The main goal of anti-abortion camp is to overturn Roe v. Wade, the 1973 Supreme Court decision which gave women the right to choose abortion before the third trimester of her pregnancy.  While there has not been full-out victory for them, they have made many gains on the state level:

“Ninety percent of pro-life legislation happens at the states,” said Daniel S. McConchie, vice president for government affairs at Americans United for Life, which opposes abortion. “While Congress is the main focus of attention for so many people in the country, state legislatures have greatest impact on daily lives, and life-related legislation is no exception.

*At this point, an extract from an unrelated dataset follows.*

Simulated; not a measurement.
{"material": "Pmc2₁ AlGaN₂(010) [wurtzite (10-10)] on I4₁/amd YPO₄(110)", "family": "junctions of semiconductors and insulators", "design": {"substrate": "YPO4", "film": "AlGaN2", "fit": 1}, "method": "One abrupt interface between two stoichiometric slabs in vacuum, at 0 K, with the film strained to the substrate. Indices are on the axes of each space group's standard setting. Each crystal was relaxed beforehand in r²SCAN+rVV10 in VASP. The learned potential PET-MAD ranked its faces and endings, and with D3 chose the arrangement, and but for magnetic metals and some other magnets set the film's thinning and inner displacements and each slab's far face, which DFT holds as they are. r²SCAN+rVV10 in our DFT code (PAW, 480 eV, dipole correction) relaxed up to 6 Å on each side of the interface, and the same atoms of each slab alone, for up to three pairs of endings. The values are those of the pair with the highest work of separation less the cost of its two cuts, which is the potential's less what the bare slabs gain in DFT. Band edges are those of the unstrained bulk crystals in HSE06, plus any spin–orbit shift from r²SCAN in VASP, lined up by the atoms' potentials in each slab's middle, and followed to the interface along any field there.", "check_against_measurements": {"summary": "The valence offsets were compared with published measurements on 103 pairs, whatever face was measured, and the conduction offsets on 40, many of them derived from measured gaps. They were 0.91 and 0.93 eV off (root mean square). Half of the valence offsets were within 0.38 eV, but 19 missed by over 1 eV, and the worst by 3.9 eV. Sorted afterwards, those with a face that is said to be made neutral by a partly filled plane, or with a warning of a field, did no better than predicting no change, and those with a gap of over 6 eV were about 1.2 eV off. The work and the dipole are unchecked. About a fifth of the library was added after this comparison: most of its magnets, ordered alloys and semimetals, every crystal of over 24 atoms, and those with Pr, Nd or a noble gas.", "properties": {"valence offset": {"bar": "missed, with a mean error in a change of 0.92 eV, against a bar of 0.35 and 1.76 for predicting no change", "least_change_taken_as_resolved": "0.95 eV"}, "conduction offset": {"bar": "missed, with a mean error in a change of 0.70 eV, against a bar of 0.35 and 1.42 for predicting no change", "least_change_taken_as_resolved": "0.95 eV"}}}, "warnings": ["Under this face, AlGaN₂'s ordered cell has planes with unlike shares of Ga and Al, where a random alloy's are alike. So its bare levels and the values belong to this ordering and ending, and needn't be the alloy's.", "AlGaN₂ is a small ordered cell, which stands for a crystal whose mixed atoms are usually disordered. Its gap and band edges may differ from a random one's by a few tenths of an eV.", "Nothing tests how far the two crystals would react in time, or whether this interface could be grown. Other faces, endings or oxygen contents can give very different values."], "substrate": {"formula": "YPO4", "space_group": "I4_1/amd", "lattice_lengths_A": [6.861, 6.861, 6.022], "face": "(110)", "cells_in_the_ending": 1, "outer_planes_before_relaxing": "O₂, YP at 0.9 Å, O₂ at 1.7 Å, O₂ at 2.4 Å", "on_the_relaxed_bare_face": "each element's outermost atom lies at a depth of 0.0 Å for O, 0.8 Å for P and 1.0 Å for Y", "hse06_gap_eV": 7.87, "r2scan_rvv10_gap_without_spin_orbit_coupling_eV": 6.61, "spin_orbit_coupling_included": true, "bare_ionisation_energy_eV": 8.97, "bare_electron_affinity_eV": 1.1}, "film": {"formula": "AlGaN2", "space_group": "Pmc2_1", "lattice_lengths_A": [3.141, 5.435, 5.088], "face": "(010)", "cells_in_the_ending": 1, "outer_planes_before_relaxing": "GaN, AlN at 0.9 Å, AlN at 2.7 Å", "on_the_relaxed_bare_face": "each element's outermost atom lies at a depth of 0.0 Å for N, 0.2 Å for Ga and 0.9 Å for Al", "note": "The lattice lengths are the unstrained crystal's, and the bare levels the strained film's.", "hse06_gap_eV": 4.39, "r2scan_rvv10_gap_without_spin_orbit_coupling_eV": 3.55, "spin_orbit_coupling_included": true, "bare_ionisation_energy_eV": 6.76, "bare_electron_affinity_eV": 2.37}, "fit": "2 cells of AlGaN₂(010) on 1 of YPO₄(110), with [101] along [1-1-1], in 29.2 Å² and 112 atoms; the film is strained by −4.2% and −4.6% in the plane and +3.1% along its normal", "values": {"valence_offset_eV": 2.24, "conduction_offset_eV": -1.24, "work_of_separation_J_per_m2": 0.88, "shortest_distance_across_A": 1.97, "interface_dipole_eV": 0.03, "alignment": "straddling (type I), with the lower conduction edge in AlGaN₂ and the higher valence edge in AlGaN₂"}, "standard_errors": {}, "definitions": {"valence_offset_eV": "The film's valence edge less the substrate's.", "conduction_offset_eV": "The film's conduction edge less the substrate's.", "work_of_separation_J_per_m2": "The energy to part the interface into two relaxed slabs, with the film still strained.", "shortest_distance_across_A": "The shortest distance between an atom of the substrate and one of the film.", "interface_dipole_eV": "How far joining raises the film's levels against the substrate's, from where a common vacuum level puts them."}, "search": ["the learned potential PET-MAD, with D3's dispersion, relaxed 32 placings, and has a work of separation of 0.91 J/m² for this one", "YPO₄ ends, before relaxing and in one cell of its face, in O₂, YP at 0.9 Å, O₂ at 1.7 Å, O₂ at 2.4 Å", "AlGaN₂ ends, before relaxing and in one cell of its face, in GaN, AlN at 0.9 Å, AlN at 2.7 Å", "AlGaN₂'s indices are on its ordered cell's axes, and its (010) is the (10-10) face of its parent wurtzite"], "other_endings": [], "bonding": "shortest distance across 1.97 Å (Ga–O, the film's atom first); contacts within 1.17 times their covalent radii and 0.7 Å of both atoms' shortest: Ga–O 3.4 per nm² at 1.97 Å, N–Y 3.4 per nm² at 2.64 Å", "structure": {"cell_A": [[5.71, 0.0, 0.0], [-2.534, 5.117, 0.0], [0.0, 0.0, 56.0]], "symbols": "O O Y P O O O O Y P O O O O Y P O O O O Y P O O O O Y P O O O O Y P O O O O Y P O O O O Y P O O Ga N Al N N Al N Ga Ga N Al N N Al N Ga Ga N Al N N Al N Ga Ga N Al N N Al N Ga Ga N Al N N Al N Ga Ga N Al N N Al N Ga Ga N Al N N Al N Ga Ga N Al N N Al N Ga", "substrate_atoms": 48, "positions_from_the_learned_potential_A": [[4.5, 1.25, 7.47], [-1.32, 3.86, 7.46], [0.32, 5.11, 8.47], [4.44, 2.56, 8.26], [3.17, 2.28, 9.16], [0.0, 2.84, 9.17], [1.24, 0.35, 9.98], [1.93, 4.77, 9.98], [1.59, 2.56, 10.79], [5.71, 0.0, 10.82], [-0.21, 1.26, 11.67], [3.38, 3.85, 11.67], [0.53, 3.85, 12.39], [2.64, 1.26, 12.39], [-1.27, 2.56, 13.25], [2.85, 0.0, 13.25], [-0.91, 4.75, 14.1], [4.08, 0.36, 14.1], [2.82, 2.92, 14.82], [0.36, 2.19, 14.82], [-0.0, 0.0, 15.67], [1.59, 2.56, 15.67], [1.37, 3.82, 16.52], [1.81, 1.3, 16.52], [4.66, 1.3, 17.25], [-1.49, 3.82, 17.25], [2.85, 0.0, 18.1], [-1.27, 2.56, 18.1], [3.22, 2.19, 18.95], [-0.04, 2.92, 18.95], [1.23, 0.36, 19.67], [1.95, 4.75, 19.67], [1.59, 2.56, 20.52], [-0.0, 0.0, 20.52], [-0.22, 1.27, 21.37], [3.39, 3.86, 21.39], [0.54, 3.87, 22.12], [2.6, 1.27, 22.16], [-1.25, 2.56, 22.94], [2.84, 0.0, 23.0], [-0.88, 4.71, 23.89], [4.11, 0.39, 23.78], [2.95, 2.88, 24.61], [0.43, 2.02, 24.48], [5.55, 0.02, 25.45], [1.61, 2.55, 25.33], [1.25, 3.89, 25.91], [1.88, 1.35, 26.29], [0.95, 2.53, 48.3], [2.46, 1.59, 48.54], [2.08, 0.06, 47.65], [1.1, 4.2, 47.5], [1.59, 0.36, 45.81], [0.03, 1.33, 45.7], [4.48, 0.33, 44.79], [2.86, 1.34, 44.79], [0.8, 2.62, 42.94], [2.43, 1.61, 42.93], [2.08, 0.06, 41.98], [1.11, 4.19, 41.92], [1.59, 0.35, 40.21], [0.02, 1.33, 40.15], [4.49, 0.33, 39.2], [2.87, 1.34, 39.19], [0.8, 2.62, 37.34], [2.43, 1.61, 37.33], [2.08, 0.06, 36.38], [1.11, 4.19, 36.32], [1.59, 0.35, 34.6], [0.02, 1.33, 34.55], [4.49, 0.33, 33.6], [2.87, 1.34, 33.58], [0.79, 2.63, 31.72], [2.41, 1.61, 31.75], [2.11, 0.06, 30.82], [1.14, 4.21, 30.71], [1.6, 0.39, 29.05], [0.01, 1.33, 28.94], [4.57, 0.36, 27.88], [2.91, 1.26, 27.96], [2.53, 5.08, 48.3], [-1.66, 4.15, 48.54], [3.67, 2.61, 47.65], [-0.49, 1.65, 47.5], [3.18, 2.92, 45.81], [1.61, 3.89, 45.7], [0.36, 2.89, 44.79], [-1.27, 3.9, 44.79], [4.93, 0.06, 42.94], [-1.69, 4.17, 42.93], [3.67, 2.61, 41.98], [-0.47, 1.63, 41.92], [3.18, 2.91, 40.21], [1.61, 3.89, 40.15], [0.37, 2.89, 39.2], [-1.26, 3.89, 39.19], [4.93, 0.06, 37.34], [-1.69, 4.17, 37.33], [3.67, 2.61, 36.38], [-0.47, 1.63, 36.32], [3.18, 2.91, 34.6], [1.61, 3.89, 34.55], [0.37, 2.89, 33.6], [-1.26, 3.89, 33.58], [4.94, 0.05, 31.75], [-1.69, 4.15, 31.72], [3.64, 2.59, 30.8], [-0.5, 1.63, 30.74], [3.11, 2.87, 28.99], [1.61, 3.94, 28.86], [0.34, 2.89, 28.14], [-1.15, 3.81, 28.36]], "relaxed_positions_A": [[4.5, 1.25, 7.47], [-1.32, 3.86, 7.46], [0.32, 5.11, 8.47], [4.44, 2.56, 8.26], [3.17, 2.28, 9.16], [0.0, 2.84, 9.17], [1.24, 0.35, 9.98], [1.93, 4.77, 9.98], [1.59, 2.56, 10.79], [5.71, 0.0, 10.82], [-0.21, 1.26, 11.67], [3.38, 3.85, 11.67], [0.53, 3.85, 12.39], [2.64, 1.26, 12.39], [-1.27, 2.56, 13.25], [2.85, 0.0, 13.25], [-0.91, 4.75, 14.1], [4.08, 0.36, 14.1], [2.82, 2.92, 14.82], [0.36, 2.19, 14.82], [0.0, 0.0, 15.67], [1.59, 2.56, 15.67], [1.37, 3.82, 16.52], [1.81, 1.3, 16.52], [4.66, 1.3, 17.25], [-1.49, 3.82, 17.25], [2.85, 0.0, 18.1], [-1.27, 2.56, 18.1], [3.22, 2.19, 18.95], [-0.04, 2.92, 18.95], [1.23, 0.36, 19.67], [1.95, 4.75, 19.67], [1.59, 2.56, 20.52], [0.0, 0.0, 20.52], [-0.23, 1.27, 21.36], [3.39, 3.86, 21.38], [0.54, 3.87, 22.12], [2.59, 1.28, 22.15], [-1.24, 2.56, 22.94], [2.84, 0.0, 22.99], [-0.88, 4.71, 23.88], [4.12, 0.39, 23.77], [2.96, 2.87, 24.62], [0.44, 2.02, 24.47], [5.54, 0.02, 25.45], [1.61, 2.55, 25.33], [1.25, 3.89, 25.91], [1.87, 1.35, 26.3], [0.95, 2.52, 48.31], [2.46, 1.58, 48.56], [2.08, 0.05, 47.67], [1.1, 4.2, 47.52], [1.59, 0.35, 45.83], [0.03, 1.32, 45.72], [4.49, 0.32, 44.81], [2.86, 1.34, 44.81], [0.81, 2.61, 42.96], [2.44, 1.6, 42.94], [2.09, 0.05, 42.0], [1.12, 4.19, 41.94], [1.59, 0.35, 40.22], [0.02, 1.33, 40.16], [4.5, 0.32, 39.22], [2.87, 1.33, 39.2], [0.81, 2.61, 37.36], [2.44, 1.6, 37.34], [2.09, 0.05, 36.4], [1.12, 4.19, 36.34], [1.59, 0.35, 34.62], [0.02, 1.33, 34.56], [4.5, 0.32, 33.61], [2.87, 1.33, 33.6], [0.79, 2.63, 31.73], [2.41, 1.61, 31.76], [2.11, 0.05, 30.83], [1.14, 4.21, 30.72], [1.6, 0.4, 29.06], [0.01, 1.33, 28.94], [4.58, 0.35, 27.89], [2.91, 1.26, 27.97], [2.54, 5.08, 48.31], [-1.66, 4.14, 48.56], [3.67, 2.61, 47.67], [-0.48, 1.64, 47.52], [3.18, 2.91, 45.83], [1.62, 3.88, 45.72], [0.37, 2.88, 44.81], [-1.26, 3.9, 44.81], [4.93, 0.05, 42.96], [-1.69, 4.16, 42.94], [3.67, 2.61, 42.0], [-0.47, 1.63, 41.94], [3.18, 2.91, 40.22], [1.61, 3.89, 40.16], [0.38, 2.88, 39.22], [-1.25, 3.89, 39.2], [4.93, 0.05, 37.36], [-1.69, 4.16, 37.34], [3.67, 2.61, 36.4], [-0.47, 1.63, 36.34], [3.18, 2.91, 34.62], [1.61, 3.89, 34.56], [0.38, 2.88, 33.61], [-1.25, 3.89, 33.6], [4.94, 0.05, 31.76], [-1.68, 4.15, 31.73], [3.64, 2.59, 30.81], [-0.49, 1.63, 30.75], [3.11, 2.86, 29.0], [1.6, 3.94, 28.87], [0.33, 2.9, 28.13], [-1.16, 3.82, 28.36]], "largest_force_eV_per_A": 0.06}, "run_times": ["structure search with the learned potential PET-MAD and D3 (112 atoms): 199 s on 16 vCPUs (Intel Xeon).", "r²SCAN+rVV10 potentials and edges of a bulk crystal in our DFT code, 2 runs (8 to 12 atoms): 5 to 15 s each on 16 vCPUs (AMD EPYC, Intel Xeon).", "HSE06 band edges of a bulk crystal in our DFT code, 2 runs (8 to 12 atoms): 7 to 9 s each on 16 vCPUs (AMD EPYC).", "r²SCAN+rVV10 relaxation of a slab in our DFT code, 3 runs (48 to 112 atoms): 61 to 242 s each on 16 vCPUs (AMD EPYC).", "r²SCAN+rVV10 single point of a slab in our DFT code, 3 runs (48 to 112 atoms): 21 to 76 s each on 16 vCPUs (AMD EPYC, Intel Xeon)."]}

The New York Times reports that 370 abortion regulation bills were introduced in individual states this year, “compared with about 350 in each of the previous five years, and 250 a year in the early 1990s.”  They are in response the Supreme Court’s 2007 decision in Gonzales v. Carhart, which upheld a federal ban on one late-term abortion procedure and gave legislatures greater leeway to restrict abortion.  Elizabeth Nash of the Guttmacher Institute, a pro-abortion rights research organization, predicts that the number of bills passed this year may reach 2005’s high of 34 laws.
The effects of state laws (PDF) are not limited to impacting the lives of women living in the individual states which have restrictive laws; they have the potential of impacting the nation, as they set off “court battles that challenge or limit the scope of Roe” and influence other states to pass similar or duplicate laws.  These laws are designed to limit women’s autonomy and take away their ability to make decisions about their own reproduction. In Pennsylvania, groups such as the Women’s Law Project and Pennsylvanians for Choice fight these restrictive laws; it’s important to support these groups’ efforts as much as possible to push against this tide of anti-woman legislation sweeping the nation.